Government officials will “work closely” with schools hit by flooding, Nicky Morgan said after visiting storm-hit buildings in Cumbria.
Visiting schools in Carlisle last Thursday, Ms Morgan met with staff and pupils at Trinity School and Richard Rose Central Academy, where she said the “shocking impact of the floods” was “still very evident”, although both schools are now open.
Several schools across the north of England are facing long waits to get back onto their original sites following serious weather damage after heavy rainfall called floods during the Christmas holidays.
Ms Morgan also visited Newman Catholic School which has now re-opened in temporary classrooms on the site of the former Pennine Way Primary School in Harraby.
The school also flooded in January 2005 and was left at the time with a £4 million repair bill.

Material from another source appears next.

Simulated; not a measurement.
{"formula": "ZrNb2Mo2", "space_group": "Cmcm", "property": "optical response and colour of a metal", "method": {"name": "r²SCAN", "program": "dft", "known_error": "In our tests on 21 metals, its reflectance near 633 nm missed the measured one by 4 percentage points in the median, but by 19 to 28 in copper, TiN and AuAl₂, and in an earlier test by 38 in VN."}, "notes": ["The spectrum is that of independent particles, without local fields or spin–orbit coupling. The free electrons' damping isn't calculated, but taken as 0.1 eV. The transitions between bands are smeared by 0.1 eV, and their lifetimes, which would smooth peaks and dips, are left out.", "A reflectance is a flat surface's at normal incidence, and the colour is that of its mirror reflection in daylight. They and ε are means over polarisations. The film is free-standing and has that mean ε, and the sunlight is AM1.5G. The sphere is far smaller than the wavelength, and a value for a range is a mean over photon energy. The dip is the lowest clear local minimum from 390 to 750 nm, and its place is only rough.", "The lowest plasmon is taken as the first energy at which ε₁ rises through zero with an ε₂ under 2, or under 5 if that zero is sharp. The strongest peak of energy loss can lie far higher. Over 8 eV ε₁ often grazes zero, so the plasmon can be many eV wide, and another zero could have counted. Its energy hasn't been tested against measurement."], "values": {"unscreened_plasma_energy_of_free_electrons_eV": 6.21, "least_unscreened_plasma_energy_over_polarisations_eV": 5.44, "polarisation_of_plasmon_and_onset": "along a", "lowest_plasmon_eV": 11.39, "interband_onset_eV": null, "reflectance_percent": {"450 nm": 55, "550 nm": 59, "633 nm": 62, "650 nm": 62}, "permittivity_at_633_nm": {"ε1": -4.6, "ε2": 27}, "dip_in_reflectance": {"wavelength_nm": 390, "reflectance_percent": 52}, "interband_ε2": {"0.5 eV": 103, "0.75 eV": 48, "1 eV": 36, "1.25 eV": 26, "1.5 eV": 24, "2 eV": 26, "3 eV": 18, "5 eV": 17}, "plasmonic_quality_−ε1/ε2_at_633_nm": 0.17, "colour_CIELAB": {"L*": 81, "a*": 1, "b*": 4, "C*": 4}, "sunlight_absorbed_by_an_opaque_piece_percent": 33, "daylight_through_a_10_nm_film_percent": 18, "width_of_hyperbolic_range_eV": 0.0, "absorption_of_a_small_sphere_in_water_um2_per_um3": {"400 to 700 nm": 12, "700 to 1350 nm": 4.2}, "mean_interband_ε2_from_800_to_2500_nm": 41}, "structure": {"cell": {"a": 3.281, "b": 22.806, "c": 4.745}, "sites": [["Zr", "4c", 0, 0.1465, 0.25], ["Nb", "4c", 0, 0.757, 0.25], ["Nb", "4c", 0, 0.9517, 0.25], ["Mo", "4c", 0, 0.3507, 0.25], ["Mo", "4c", 0, 0.5455, 0.25]], "relaxed_in": "r²SCAN", "starting_structure": "a calculated one from the Alexandria database"}, "ground_state": {"method": "r²SCAN", "program": "dft", "energy_above_hull_meV_per_atom": 86, "magnetic_order": "none"}, "notes_on_the_results": {"notes": ["The free electrons' plasma energy is 6.21 eV (6.9 along a, 5.4 along b and 6.2 along c). The plasmon is given for light polarised along a, where the crystal conducts best. That polarisation's ε₁ first rises through zero at 3.04 eV, but with an ε₂ of 18 that is too damped to count as a plasmon. The lowest zero that is sharp, or has little loss, is the plasmon at 11.39 eV.", "For light polarised along a, the ε₂ of the transitions between bands is already over 1 at 0.3 eV, the lowest energy that is looked at, so no onset is given. A clear window, in which it stays under 1 just above the plasmon, is looked for only where the plasmon lies under 5 eV.", "The absorption of a small sphere of it in water has no strong, clear peak between 0.5 and 5 eV, but rises to 30 μm² per μm³ by 5 eV. The sphere's plasmon needs ε₁ near −3.5 and a small ε₂.", "From 2.88 eV to 3.66 eV, ε₁ is negative for one polarisation and positive for another, and that is the widest of several such stretches. But to count as hyperbolic it has to be larger in size than ε₂ in both, and no such range is 0.05 eV wide. Within that stretch it comes nearest at 3.01 eV, where ε is −0.21 + 18i along a, −1.0 + 20i along b and 0.77 + 17i along c."]}, "run_times": {"this_property": ["r²SCAN single point with independent-particle optics (10 atoms, 405 k-points, 172 bands, k·p interpolation between the k-points): 3.2 min on 4 vCPUs (AMD EPYC)."]}}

County education bosses are said to be working with government officials on finding a permanent solution to its flood risk.
Ms Morgan said she was pleased to have the opportunity to thank everyone for “all their hard work”, and said her department would “continue to work very closely with the local authorities and the schools affected to help minimise disruption”.
A Trinity School spokesperson said: “The secretary of state came to see for herself the extent of the damage caused to our school by storm Desmond.
“She spent time talking to staff and students about the ongoing difficulties caused by the floods as well as listening to our hopes for the future.”
Schools in the Calder Valley have also been significantly affected.
At Burnley Road Academy in Mytholmroyd near Hebden Bridge, ground floor classrooms and offices have flooded, leaving debris and mud around the building in the playgrounds and walkways.
The school has sent all pupils from reception to year 2 to Savile Park Primary School’s Heath site, while years 3 to 6 will use four classrooms, an ICT suite and assembly hall in Calder High School’s sixth-form block.
Hayley Morgan, a member of the school’s parents, teachers and friends association, said the water had been at least a metre deep in classrooms, ruining books and pupils’ work.
“The most upsetting bit was when we had to throw the library and exercise books away.”
Ms Morgan said parents had been impressed by the speed of Calderdale Council’s response and that pupils were happy to have a site to work from. It is not known when they will return.
Scout Road Academy posted on its website that it is unlikely to open for about six months following a landslip.
A spokesperson told parents: “We have been informed that Scout Road Academy will remain closed for the foreseeable future and our current planning assumption is that this will be for possibly six months, maybe sooner.
“Once we have the necessary approval from our insurers we will be in a position to share our solution with parents. Please be assured that we are doing everything we can to find the very best solution for our children.”